| TASK TO CARRY OUT |
Read the passage on EmbeddingsTools.jl and decide whether each of these statements agrees with it. For each, answer yes or no and quote the deciding words exactly.
(a) Type conversions for working with other packages are already available.
(b) The package can be used on its own for working with embedding vectors.
(c) Objects of both embedding types have an extra lookup dictionary.

| PASSAGE FOR REVIEW |
EmbeddingsTools.jl is a Julia package that provides additional tools for working with word embeddings, complementing existing packages such as Embeddings.jl. Please note that the compatibility with other packages is currently limited, namely, type conversions are currently missing. Still, this package can be used as a standalone tool for working with embedding vectors.
You can install EmbeddingsTools.jl from GitHub through the Julia package manager. From the Julia REPL, type ]
to enter the Pkg REPL mode and run:
pkg> add https://github.com/Marwolaeth/EmbeddingsTools.jl.git
Or, within your Julia environment, use the following command:
using Pkg
Pkg.add("https://github.com/Marwolaeth/EmbeddingsTools.jl.git")
The package is intended to read local embedding files, and it currently supports only text files (e.g., .vec
) and binary Julia files. The package can perform basic operations on these embedding files.
The embeddings are represented as either WordEmbedding
or IndexedWordEmbedding
types. Both types contain an embedding table and a token vocabulary that is similar to embedding objects in Embeddings.jl. They also have ntokens
and ndims
fields to store the dimensionality of an embedding table. In addition, IndexedWordEmbedding
objects have an extra lookup dictionary that maps its tokens to corresponding embedding vectors' views.

| PROVIDED MATERIAL |
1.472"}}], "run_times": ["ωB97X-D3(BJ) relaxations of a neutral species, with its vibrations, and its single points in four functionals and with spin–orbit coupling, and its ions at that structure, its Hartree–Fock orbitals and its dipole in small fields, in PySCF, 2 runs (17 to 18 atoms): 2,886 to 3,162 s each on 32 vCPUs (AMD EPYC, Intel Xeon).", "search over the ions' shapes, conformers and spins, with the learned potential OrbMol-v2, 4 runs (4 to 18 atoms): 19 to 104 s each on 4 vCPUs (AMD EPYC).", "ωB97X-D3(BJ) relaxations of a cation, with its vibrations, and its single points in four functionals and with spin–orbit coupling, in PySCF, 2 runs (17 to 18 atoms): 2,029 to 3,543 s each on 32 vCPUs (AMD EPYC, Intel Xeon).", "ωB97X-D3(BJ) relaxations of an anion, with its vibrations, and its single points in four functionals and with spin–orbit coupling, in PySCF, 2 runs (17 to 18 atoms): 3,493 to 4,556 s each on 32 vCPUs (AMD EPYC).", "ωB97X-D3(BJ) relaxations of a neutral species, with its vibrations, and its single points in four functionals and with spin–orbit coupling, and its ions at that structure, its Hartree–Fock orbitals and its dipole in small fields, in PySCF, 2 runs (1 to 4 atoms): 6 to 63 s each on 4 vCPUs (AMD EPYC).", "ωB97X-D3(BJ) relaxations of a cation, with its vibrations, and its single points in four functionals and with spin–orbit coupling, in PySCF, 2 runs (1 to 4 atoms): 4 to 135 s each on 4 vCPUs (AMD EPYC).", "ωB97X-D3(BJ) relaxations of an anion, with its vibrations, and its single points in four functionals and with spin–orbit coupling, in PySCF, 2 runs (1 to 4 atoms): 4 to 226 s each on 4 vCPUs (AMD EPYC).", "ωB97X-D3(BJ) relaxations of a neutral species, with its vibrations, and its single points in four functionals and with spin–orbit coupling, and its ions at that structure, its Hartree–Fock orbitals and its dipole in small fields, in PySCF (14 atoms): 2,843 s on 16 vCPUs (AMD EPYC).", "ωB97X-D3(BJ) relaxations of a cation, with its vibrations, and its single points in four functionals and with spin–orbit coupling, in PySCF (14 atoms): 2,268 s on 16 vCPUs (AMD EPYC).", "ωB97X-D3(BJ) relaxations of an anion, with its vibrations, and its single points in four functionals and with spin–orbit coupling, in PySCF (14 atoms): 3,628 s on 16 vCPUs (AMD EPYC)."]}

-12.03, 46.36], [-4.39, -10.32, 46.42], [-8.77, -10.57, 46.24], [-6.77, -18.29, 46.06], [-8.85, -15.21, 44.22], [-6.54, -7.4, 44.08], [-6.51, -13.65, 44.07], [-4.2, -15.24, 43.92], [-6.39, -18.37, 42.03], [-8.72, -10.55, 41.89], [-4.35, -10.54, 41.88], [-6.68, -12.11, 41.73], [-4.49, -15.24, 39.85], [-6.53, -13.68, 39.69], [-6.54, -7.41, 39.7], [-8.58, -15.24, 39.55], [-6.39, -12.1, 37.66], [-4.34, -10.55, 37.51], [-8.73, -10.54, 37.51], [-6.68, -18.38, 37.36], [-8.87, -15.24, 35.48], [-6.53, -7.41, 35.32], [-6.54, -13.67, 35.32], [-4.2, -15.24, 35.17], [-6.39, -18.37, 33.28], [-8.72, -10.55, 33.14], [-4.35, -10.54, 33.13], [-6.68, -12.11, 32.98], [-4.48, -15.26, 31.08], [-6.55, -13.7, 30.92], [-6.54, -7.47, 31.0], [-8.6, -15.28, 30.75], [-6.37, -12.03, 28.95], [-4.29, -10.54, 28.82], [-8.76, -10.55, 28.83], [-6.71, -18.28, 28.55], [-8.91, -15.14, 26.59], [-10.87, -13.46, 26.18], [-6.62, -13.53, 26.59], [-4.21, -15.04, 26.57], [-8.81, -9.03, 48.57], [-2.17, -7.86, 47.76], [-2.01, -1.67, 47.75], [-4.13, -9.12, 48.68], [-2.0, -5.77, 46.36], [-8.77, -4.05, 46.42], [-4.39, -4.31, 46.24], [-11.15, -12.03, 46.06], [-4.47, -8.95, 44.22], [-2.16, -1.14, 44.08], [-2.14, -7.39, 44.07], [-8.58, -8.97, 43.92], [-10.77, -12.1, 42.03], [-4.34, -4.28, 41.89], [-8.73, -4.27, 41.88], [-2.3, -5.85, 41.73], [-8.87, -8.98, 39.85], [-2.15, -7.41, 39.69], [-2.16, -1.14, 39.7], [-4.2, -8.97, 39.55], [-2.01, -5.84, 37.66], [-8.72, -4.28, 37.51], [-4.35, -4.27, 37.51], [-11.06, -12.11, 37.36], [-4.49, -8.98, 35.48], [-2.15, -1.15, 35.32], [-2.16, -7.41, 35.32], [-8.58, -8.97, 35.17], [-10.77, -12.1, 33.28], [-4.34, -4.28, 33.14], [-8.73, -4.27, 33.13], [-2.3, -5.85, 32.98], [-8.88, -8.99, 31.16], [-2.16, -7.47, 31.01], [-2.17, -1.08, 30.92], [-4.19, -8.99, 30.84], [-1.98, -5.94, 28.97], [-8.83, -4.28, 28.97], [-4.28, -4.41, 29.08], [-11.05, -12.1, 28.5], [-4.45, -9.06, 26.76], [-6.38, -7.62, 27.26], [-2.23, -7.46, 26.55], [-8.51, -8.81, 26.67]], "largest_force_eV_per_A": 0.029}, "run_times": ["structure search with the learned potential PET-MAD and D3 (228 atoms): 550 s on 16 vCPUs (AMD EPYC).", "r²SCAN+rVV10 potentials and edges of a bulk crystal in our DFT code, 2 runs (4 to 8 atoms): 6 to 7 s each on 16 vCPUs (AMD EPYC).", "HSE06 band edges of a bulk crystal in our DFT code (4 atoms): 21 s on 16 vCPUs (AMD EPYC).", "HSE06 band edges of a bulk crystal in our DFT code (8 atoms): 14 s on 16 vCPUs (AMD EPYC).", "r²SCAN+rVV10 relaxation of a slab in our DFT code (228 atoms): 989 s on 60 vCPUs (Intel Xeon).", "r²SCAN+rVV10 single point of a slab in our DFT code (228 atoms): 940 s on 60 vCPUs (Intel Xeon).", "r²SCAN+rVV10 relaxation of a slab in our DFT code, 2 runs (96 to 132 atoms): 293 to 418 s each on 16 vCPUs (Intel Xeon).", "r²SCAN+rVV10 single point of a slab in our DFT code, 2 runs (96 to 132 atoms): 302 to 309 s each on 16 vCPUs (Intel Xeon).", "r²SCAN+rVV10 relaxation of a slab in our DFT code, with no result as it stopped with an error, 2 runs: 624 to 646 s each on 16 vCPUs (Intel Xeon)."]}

| ANSWER SPACE |
(a) No: "type conversions are currently missing"
(b) Yes: "this package can be used as a standalone tool for working with embedding vectors"
(c) No: "objects have an extra lookup dictionary that maps its tokens to corresponding embedding vectors' views", which is said only of "IndexedWordEmbedding"